Work required: In one sentence, explain why the writer of the film list limited it to one film per director.

Text shown:
□ □ □ □ □
I chose one film per director to stop movies made by Kubrick and Hitchcock clogging up the list. Prepare for superlatives.

1. Scott Pilgrim Vs. The World (2010) dir. Edgar Wright

A hybrid film that blends the formalism of the French New Wave, the exuberant choreography of the classic MGM musical, and the stoner/slacker attitude of Richard Linklater into one endlessly satisfying cornerstone of 21st-century cinema. This is my favourite film because it functions both as a gateway into an idyllically alternative cosy social world and as a tutorial in how to make a film. If I had never seen Scott Pilgrim, I wouldn’t be editing this section today.

2. L’Avventura (1960) dir. Michelangelo Antonioni

I love Bergman’s Persona and Tarkovsky’s Stalker, but this is my all-time favourite art film. Antonioni’s scathing examination of the emptiness of 20th century life holds me in a hypnotic trance every time I see it, thanks in no small part to Monica Vitti’s stark, timeless, mesmerising portrayal of Claudia, the emotionally confused lead. Glamorous and decadent, yet cold and elusive, this could be the most mysterious “masterpiece” ever made.

3. Kind Hearts and Coronets (1949) dir. Robert Hamer

A shockingly subversive dark comedy that encapsulates absolutely everything I love about British cinema. A quintessentially English, remorseless, controlled destruction of aristocracy, nobility, love, and honour, this Ealing Studios magnum opus is the definitive British film and the most wickedly funny movie ever made.

4. North by Northwest (1959) dir. Alfred Hitchcock

Hitchcock may have made films that were more intimate, more shocking, and more influential, but this is the first film by him that I ever saw, and I will always consider it to be flawless. Cary Grant and James Mason are effortlessly suave as hero and villain caught in a bewildering Kafkaesque Cold War cat and mouse chase. Every single moment is perfect, and the funny, exciting, sexy, witty script is my favourite ever written.
□ □ □ □ □
Information:
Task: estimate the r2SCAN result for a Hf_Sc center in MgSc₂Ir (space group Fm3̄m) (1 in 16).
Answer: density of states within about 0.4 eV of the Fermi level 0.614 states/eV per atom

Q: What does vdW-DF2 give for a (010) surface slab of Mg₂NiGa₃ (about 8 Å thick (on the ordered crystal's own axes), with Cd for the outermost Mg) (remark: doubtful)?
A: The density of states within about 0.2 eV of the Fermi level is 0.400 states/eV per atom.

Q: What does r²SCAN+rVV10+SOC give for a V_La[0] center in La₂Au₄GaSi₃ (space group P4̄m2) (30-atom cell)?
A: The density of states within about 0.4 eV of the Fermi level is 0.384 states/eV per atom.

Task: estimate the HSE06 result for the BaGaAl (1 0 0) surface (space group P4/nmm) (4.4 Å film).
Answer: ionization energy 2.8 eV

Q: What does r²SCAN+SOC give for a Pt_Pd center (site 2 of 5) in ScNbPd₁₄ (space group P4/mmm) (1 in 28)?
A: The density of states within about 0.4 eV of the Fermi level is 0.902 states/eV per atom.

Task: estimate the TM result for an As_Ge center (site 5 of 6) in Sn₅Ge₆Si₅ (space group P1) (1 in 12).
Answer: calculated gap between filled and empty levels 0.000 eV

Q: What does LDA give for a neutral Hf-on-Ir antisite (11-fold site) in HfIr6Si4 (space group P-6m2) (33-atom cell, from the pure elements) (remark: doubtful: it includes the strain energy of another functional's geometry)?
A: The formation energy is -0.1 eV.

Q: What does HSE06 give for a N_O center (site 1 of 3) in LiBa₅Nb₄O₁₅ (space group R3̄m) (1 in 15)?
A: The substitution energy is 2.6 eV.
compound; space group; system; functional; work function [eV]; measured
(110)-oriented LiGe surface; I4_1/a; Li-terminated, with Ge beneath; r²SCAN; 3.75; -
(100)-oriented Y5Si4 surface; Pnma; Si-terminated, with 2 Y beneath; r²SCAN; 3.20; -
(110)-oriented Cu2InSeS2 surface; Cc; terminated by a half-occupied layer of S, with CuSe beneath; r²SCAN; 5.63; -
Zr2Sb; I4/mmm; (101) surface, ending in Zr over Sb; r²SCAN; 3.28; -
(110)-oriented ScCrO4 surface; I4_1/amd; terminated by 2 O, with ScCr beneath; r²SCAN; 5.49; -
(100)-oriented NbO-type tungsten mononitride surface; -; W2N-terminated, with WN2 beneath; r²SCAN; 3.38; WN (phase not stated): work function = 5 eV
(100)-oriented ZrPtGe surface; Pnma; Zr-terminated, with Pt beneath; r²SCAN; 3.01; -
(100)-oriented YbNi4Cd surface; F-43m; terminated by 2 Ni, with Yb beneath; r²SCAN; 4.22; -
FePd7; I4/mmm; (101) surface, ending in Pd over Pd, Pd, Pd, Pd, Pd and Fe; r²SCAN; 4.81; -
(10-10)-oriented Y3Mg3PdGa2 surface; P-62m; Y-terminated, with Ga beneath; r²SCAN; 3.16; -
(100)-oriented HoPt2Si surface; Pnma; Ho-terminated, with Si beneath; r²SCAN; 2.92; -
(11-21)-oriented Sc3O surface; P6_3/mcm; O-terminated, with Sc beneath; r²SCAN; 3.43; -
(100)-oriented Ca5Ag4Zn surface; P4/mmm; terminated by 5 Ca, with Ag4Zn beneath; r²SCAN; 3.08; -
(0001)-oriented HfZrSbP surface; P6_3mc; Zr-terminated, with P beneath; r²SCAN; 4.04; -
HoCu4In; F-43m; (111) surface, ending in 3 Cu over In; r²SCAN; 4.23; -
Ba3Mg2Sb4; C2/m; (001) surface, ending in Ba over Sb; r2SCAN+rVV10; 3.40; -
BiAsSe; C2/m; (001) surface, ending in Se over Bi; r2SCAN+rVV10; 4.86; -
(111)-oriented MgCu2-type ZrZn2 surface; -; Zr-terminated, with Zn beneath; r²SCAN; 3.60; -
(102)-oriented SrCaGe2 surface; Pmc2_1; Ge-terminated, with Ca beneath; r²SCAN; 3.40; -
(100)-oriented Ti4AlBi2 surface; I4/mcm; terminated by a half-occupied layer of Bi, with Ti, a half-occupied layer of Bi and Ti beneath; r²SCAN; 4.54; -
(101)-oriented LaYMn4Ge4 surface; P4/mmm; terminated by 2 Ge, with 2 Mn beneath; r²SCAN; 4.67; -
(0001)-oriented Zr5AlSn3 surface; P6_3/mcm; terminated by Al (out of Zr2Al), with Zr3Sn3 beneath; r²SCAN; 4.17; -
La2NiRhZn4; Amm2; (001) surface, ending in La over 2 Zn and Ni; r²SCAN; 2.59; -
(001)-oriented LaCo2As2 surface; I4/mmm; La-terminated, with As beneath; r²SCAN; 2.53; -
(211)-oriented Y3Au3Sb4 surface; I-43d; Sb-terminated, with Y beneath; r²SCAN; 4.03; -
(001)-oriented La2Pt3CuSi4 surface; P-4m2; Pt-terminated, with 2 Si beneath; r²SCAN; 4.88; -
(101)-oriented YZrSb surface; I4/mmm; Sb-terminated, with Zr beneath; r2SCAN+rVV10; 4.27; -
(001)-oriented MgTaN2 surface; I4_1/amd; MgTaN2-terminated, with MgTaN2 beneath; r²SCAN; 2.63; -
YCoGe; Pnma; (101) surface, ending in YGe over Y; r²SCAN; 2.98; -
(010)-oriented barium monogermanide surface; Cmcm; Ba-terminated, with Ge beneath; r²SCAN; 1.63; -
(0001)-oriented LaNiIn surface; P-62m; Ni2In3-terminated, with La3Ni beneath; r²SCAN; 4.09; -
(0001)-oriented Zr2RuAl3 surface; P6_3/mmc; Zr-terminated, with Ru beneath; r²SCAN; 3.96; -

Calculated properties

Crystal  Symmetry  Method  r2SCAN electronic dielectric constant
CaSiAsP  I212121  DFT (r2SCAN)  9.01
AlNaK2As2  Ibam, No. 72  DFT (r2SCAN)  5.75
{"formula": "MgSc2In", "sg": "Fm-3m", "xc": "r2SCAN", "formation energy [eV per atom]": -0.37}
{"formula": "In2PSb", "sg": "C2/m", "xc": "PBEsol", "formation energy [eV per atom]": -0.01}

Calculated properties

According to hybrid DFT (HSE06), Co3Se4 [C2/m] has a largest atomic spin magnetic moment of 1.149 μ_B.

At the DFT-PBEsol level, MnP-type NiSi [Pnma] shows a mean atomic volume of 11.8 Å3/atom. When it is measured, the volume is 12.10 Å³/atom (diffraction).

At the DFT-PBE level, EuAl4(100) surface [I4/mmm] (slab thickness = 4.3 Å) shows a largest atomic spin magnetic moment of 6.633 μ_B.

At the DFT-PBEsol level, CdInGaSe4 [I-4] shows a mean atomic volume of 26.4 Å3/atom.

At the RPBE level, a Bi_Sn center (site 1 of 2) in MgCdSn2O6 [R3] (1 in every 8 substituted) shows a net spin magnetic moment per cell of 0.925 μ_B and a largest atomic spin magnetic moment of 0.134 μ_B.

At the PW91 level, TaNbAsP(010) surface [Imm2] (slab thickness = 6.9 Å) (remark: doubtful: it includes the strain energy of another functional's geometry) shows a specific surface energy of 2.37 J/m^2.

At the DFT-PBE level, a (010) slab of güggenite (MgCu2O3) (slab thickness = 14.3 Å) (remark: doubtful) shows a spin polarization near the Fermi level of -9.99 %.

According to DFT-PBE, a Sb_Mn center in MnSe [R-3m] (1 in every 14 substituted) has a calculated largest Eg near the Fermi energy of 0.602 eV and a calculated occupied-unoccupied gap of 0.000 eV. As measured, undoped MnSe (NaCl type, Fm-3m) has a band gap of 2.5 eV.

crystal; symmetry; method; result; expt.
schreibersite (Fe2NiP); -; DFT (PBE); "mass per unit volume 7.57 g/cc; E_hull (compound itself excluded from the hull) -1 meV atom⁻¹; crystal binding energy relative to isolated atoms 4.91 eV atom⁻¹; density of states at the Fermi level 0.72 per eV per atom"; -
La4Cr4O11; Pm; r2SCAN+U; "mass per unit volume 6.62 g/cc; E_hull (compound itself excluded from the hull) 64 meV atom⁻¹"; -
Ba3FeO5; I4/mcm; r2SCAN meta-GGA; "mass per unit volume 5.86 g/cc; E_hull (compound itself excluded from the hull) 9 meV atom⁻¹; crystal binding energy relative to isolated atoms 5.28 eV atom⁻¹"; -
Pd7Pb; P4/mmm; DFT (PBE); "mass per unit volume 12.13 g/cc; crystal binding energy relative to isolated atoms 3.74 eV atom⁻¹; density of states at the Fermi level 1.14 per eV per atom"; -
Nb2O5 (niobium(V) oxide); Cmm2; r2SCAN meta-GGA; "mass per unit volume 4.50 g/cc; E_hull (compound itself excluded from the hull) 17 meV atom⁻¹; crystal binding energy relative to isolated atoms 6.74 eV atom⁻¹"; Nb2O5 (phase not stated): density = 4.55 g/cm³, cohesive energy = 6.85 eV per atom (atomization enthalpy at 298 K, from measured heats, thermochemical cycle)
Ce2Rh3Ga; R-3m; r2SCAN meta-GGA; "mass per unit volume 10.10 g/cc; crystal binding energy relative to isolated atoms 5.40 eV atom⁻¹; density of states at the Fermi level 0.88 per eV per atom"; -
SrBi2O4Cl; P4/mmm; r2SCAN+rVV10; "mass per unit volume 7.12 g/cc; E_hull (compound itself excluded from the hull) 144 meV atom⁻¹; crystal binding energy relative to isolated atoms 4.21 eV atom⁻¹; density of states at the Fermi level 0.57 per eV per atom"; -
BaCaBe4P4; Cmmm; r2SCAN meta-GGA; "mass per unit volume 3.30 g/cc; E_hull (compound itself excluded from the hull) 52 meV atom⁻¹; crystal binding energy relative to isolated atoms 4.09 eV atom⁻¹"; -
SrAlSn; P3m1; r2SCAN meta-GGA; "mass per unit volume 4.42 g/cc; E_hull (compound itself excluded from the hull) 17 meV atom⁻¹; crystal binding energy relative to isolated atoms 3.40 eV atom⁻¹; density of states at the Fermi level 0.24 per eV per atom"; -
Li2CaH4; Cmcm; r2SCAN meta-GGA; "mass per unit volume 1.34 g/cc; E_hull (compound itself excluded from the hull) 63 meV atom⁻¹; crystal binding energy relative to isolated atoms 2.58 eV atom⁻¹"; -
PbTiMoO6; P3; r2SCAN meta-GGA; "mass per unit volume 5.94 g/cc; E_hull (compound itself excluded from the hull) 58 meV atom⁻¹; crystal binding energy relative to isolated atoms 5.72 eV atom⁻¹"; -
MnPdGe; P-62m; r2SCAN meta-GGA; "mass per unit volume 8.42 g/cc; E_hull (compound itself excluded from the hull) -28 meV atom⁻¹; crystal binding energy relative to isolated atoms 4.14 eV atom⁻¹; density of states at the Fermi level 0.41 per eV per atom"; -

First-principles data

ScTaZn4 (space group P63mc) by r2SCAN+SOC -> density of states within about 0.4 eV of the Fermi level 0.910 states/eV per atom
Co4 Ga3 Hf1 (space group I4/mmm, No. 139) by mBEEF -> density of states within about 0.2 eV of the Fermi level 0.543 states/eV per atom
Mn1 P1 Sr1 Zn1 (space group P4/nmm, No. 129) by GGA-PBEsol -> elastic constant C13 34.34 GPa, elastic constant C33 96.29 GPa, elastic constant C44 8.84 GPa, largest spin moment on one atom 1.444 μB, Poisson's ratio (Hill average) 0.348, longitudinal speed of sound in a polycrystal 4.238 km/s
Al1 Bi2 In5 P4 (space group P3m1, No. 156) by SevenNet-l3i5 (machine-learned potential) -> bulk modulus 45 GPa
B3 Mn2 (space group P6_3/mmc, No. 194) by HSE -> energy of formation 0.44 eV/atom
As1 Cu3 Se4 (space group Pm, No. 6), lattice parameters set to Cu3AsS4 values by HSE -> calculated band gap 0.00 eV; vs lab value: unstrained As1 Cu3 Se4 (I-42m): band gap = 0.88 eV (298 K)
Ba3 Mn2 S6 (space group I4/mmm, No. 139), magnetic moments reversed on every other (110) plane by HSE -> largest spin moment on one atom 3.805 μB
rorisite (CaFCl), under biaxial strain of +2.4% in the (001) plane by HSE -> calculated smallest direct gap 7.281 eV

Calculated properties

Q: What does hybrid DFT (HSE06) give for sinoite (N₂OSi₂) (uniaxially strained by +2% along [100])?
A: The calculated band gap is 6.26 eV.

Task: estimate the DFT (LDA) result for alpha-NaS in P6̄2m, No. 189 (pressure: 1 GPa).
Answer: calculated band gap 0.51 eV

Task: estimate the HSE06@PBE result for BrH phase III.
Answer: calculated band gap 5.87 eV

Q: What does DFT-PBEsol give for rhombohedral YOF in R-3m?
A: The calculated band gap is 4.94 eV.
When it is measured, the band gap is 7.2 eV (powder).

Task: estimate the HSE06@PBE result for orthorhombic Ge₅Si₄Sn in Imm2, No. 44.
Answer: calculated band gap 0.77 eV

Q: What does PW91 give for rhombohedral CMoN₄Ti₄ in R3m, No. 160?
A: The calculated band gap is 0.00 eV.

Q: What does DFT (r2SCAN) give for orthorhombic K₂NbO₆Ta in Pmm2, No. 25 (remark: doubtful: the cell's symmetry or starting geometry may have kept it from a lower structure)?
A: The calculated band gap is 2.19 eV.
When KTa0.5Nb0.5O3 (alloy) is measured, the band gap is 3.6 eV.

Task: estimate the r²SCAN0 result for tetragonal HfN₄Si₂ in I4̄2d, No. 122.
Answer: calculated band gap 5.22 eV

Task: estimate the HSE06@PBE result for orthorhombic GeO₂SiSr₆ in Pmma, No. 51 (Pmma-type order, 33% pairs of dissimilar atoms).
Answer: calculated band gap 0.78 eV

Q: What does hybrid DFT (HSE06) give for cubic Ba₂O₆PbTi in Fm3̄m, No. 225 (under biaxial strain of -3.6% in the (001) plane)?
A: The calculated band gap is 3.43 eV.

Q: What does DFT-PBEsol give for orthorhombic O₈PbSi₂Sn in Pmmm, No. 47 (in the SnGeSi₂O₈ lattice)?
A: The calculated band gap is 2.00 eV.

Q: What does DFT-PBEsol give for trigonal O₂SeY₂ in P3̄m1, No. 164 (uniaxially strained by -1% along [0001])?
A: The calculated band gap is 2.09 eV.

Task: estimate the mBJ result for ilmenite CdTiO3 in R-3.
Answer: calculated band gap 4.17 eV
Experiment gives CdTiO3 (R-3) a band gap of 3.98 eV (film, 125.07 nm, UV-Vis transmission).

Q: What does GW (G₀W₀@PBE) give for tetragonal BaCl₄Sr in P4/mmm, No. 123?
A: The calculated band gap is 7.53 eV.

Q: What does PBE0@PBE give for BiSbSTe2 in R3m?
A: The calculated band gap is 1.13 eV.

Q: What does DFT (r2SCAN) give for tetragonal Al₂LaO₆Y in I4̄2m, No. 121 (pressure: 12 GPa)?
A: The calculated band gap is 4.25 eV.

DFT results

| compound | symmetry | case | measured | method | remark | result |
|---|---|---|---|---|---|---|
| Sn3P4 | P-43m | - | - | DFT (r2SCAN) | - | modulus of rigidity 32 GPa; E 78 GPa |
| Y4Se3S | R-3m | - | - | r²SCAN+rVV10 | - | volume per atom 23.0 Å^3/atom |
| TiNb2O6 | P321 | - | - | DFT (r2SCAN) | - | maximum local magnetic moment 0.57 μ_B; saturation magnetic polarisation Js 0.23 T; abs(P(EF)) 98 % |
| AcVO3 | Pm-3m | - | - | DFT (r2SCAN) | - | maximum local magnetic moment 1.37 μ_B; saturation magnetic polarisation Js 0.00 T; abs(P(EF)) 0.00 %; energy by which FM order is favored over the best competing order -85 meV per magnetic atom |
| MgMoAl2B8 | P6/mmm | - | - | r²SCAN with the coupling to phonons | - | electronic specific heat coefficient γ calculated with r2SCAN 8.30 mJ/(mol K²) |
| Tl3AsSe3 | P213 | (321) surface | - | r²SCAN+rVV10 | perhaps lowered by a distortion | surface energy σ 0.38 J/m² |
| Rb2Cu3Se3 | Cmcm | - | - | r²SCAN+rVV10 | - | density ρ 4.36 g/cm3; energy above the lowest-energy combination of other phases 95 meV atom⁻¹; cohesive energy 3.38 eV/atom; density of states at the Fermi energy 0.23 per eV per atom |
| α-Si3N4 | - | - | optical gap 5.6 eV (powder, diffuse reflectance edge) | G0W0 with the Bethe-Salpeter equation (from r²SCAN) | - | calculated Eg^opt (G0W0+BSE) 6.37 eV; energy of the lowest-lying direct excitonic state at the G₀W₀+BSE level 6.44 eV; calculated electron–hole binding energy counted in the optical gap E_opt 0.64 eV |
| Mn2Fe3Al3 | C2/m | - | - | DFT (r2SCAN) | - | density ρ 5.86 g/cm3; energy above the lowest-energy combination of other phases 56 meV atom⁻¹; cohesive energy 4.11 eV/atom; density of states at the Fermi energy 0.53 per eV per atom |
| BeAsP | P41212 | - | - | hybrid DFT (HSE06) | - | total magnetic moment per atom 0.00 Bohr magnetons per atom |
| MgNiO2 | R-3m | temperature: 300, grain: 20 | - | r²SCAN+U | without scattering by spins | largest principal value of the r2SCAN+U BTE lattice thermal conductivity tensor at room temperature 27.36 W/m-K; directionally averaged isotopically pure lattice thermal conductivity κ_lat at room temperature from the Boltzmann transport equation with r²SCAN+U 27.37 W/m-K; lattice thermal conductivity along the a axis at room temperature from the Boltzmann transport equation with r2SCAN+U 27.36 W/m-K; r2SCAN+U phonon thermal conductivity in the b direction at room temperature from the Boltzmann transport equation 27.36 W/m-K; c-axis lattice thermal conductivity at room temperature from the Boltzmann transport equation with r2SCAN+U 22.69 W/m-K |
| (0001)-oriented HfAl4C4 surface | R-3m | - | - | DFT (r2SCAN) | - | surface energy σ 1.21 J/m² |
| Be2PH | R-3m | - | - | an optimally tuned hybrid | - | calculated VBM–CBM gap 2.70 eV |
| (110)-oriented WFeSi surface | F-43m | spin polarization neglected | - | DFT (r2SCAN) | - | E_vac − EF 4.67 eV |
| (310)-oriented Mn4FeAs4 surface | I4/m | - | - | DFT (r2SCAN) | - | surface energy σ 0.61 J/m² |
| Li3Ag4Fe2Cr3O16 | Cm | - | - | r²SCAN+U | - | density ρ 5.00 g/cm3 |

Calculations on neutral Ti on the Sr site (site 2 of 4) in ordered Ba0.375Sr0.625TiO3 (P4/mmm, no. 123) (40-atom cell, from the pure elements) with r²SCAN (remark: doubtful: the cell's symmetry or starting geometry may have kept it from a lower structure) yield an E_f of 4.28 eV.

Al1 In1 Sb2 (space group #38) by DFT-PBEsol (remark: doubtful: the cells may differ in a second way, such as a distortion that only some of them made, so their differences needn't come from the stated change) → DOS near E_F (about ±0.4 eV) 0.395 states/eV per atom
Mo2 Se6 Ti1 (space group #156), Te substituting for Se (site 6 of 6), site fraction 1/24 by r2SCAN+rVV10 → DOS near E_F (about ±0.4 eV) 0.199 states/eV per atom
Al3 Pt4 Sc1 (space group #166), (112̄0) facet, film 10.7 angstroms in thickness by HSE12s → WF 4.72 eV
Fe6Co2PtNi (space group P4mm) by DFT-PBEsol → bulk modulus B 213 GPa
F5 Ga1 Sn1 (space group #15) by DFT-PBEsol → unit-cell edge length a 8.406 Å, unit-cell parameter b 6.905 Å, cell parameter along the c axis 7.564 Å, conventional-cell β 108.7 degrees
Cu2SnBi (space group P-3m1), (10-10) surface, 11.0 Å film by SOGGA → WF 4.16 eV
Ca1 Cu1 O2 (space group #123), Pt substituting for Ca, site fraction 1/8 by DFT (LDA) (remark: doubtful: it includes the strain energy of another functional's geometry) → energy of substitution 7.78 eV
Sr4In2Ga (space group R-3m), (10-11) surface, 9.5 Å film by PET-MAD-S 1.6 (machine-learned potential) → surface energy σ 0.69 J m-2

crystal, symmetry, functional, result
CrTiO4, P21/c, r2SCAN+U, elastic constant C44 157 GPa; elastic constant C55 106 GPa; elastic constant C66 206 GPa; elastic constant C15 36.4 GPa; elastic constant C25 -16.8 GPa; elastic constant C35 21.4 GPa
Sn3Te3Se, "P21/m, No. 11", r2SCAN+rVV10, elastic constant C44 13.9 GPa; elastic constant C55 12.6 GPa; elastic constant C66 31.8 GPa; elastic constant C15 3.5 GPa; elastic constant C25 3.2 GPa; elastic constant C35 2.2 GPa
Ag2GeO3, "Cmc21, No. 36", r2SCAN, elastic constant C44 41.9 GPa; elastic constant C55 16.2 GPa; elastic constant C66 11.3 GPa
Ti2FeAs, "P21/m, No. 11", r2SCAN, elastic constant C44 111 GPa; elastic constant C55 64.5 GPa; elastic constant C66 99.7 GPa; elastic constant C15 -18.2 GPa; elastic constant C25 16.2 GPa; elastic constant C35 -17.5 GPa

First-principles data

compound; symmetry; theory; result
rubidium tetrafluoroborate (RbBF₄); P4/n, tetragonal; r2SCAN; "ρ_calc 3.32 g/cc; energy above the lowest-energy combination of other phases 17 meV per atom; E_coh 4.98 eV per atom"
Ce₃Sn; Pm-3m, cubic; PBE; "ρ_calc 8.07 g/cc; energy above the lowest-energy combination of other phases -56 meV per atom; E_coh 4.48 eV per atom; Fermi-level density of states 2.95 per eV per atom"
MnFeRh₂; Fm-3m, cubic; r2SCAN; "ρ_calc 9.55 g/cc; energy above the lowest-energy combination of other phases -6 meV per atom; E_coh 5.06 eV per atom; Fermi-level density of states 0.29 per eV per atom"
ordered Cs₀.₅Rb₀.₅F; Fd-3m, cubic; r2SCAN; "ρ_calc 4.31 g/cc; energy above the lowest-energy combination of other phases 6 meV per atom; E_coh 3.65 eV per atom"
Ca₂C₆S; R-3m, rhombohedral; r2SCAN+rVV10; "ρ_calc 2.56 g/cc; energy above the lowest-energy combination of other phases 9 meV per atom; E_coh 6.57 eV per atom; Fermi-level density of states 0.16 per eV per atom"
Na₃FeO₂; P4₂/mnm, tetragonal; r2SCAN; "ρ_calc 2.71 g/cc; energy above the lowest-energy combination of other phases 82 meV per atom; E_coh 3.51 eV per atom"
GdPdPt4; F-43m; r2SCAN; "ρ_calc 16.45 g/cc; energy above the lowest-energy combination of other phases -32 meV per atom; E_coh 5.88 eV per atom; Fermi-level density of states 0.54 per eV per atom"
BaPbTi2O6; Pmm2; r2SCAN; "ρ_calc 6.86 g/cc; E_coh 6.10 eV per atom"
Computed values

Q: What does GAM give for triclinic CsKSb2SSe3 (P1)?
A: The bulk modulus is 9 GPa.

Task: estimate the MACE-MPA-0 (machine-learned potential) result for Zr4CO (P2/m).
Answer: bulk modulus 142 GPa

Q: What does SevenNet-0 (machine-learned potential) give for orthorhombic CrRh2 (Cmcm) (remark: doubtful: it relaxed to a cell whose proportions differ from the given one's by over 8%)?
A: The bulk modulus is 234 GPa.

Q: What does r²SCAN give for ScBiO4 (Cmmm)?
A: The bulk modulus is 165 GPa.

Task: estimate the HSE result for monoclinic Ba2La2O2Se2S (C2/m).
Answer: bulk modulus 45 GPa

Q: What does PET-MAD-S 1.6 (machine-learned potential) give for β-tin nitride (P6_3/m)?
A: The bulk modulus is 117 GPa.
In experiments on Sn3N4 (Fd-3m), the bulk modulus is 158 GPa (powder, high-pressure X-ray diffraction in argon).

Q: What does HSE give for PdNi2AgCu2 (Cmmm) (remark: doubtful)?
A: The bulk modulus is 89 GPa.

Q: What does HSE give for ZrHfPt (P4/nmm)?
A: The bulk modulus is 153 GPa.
□ □ □ □ □
Problem solution: The limit was set to stop movies made by Kubrick and Hitchcock from clogging up the list.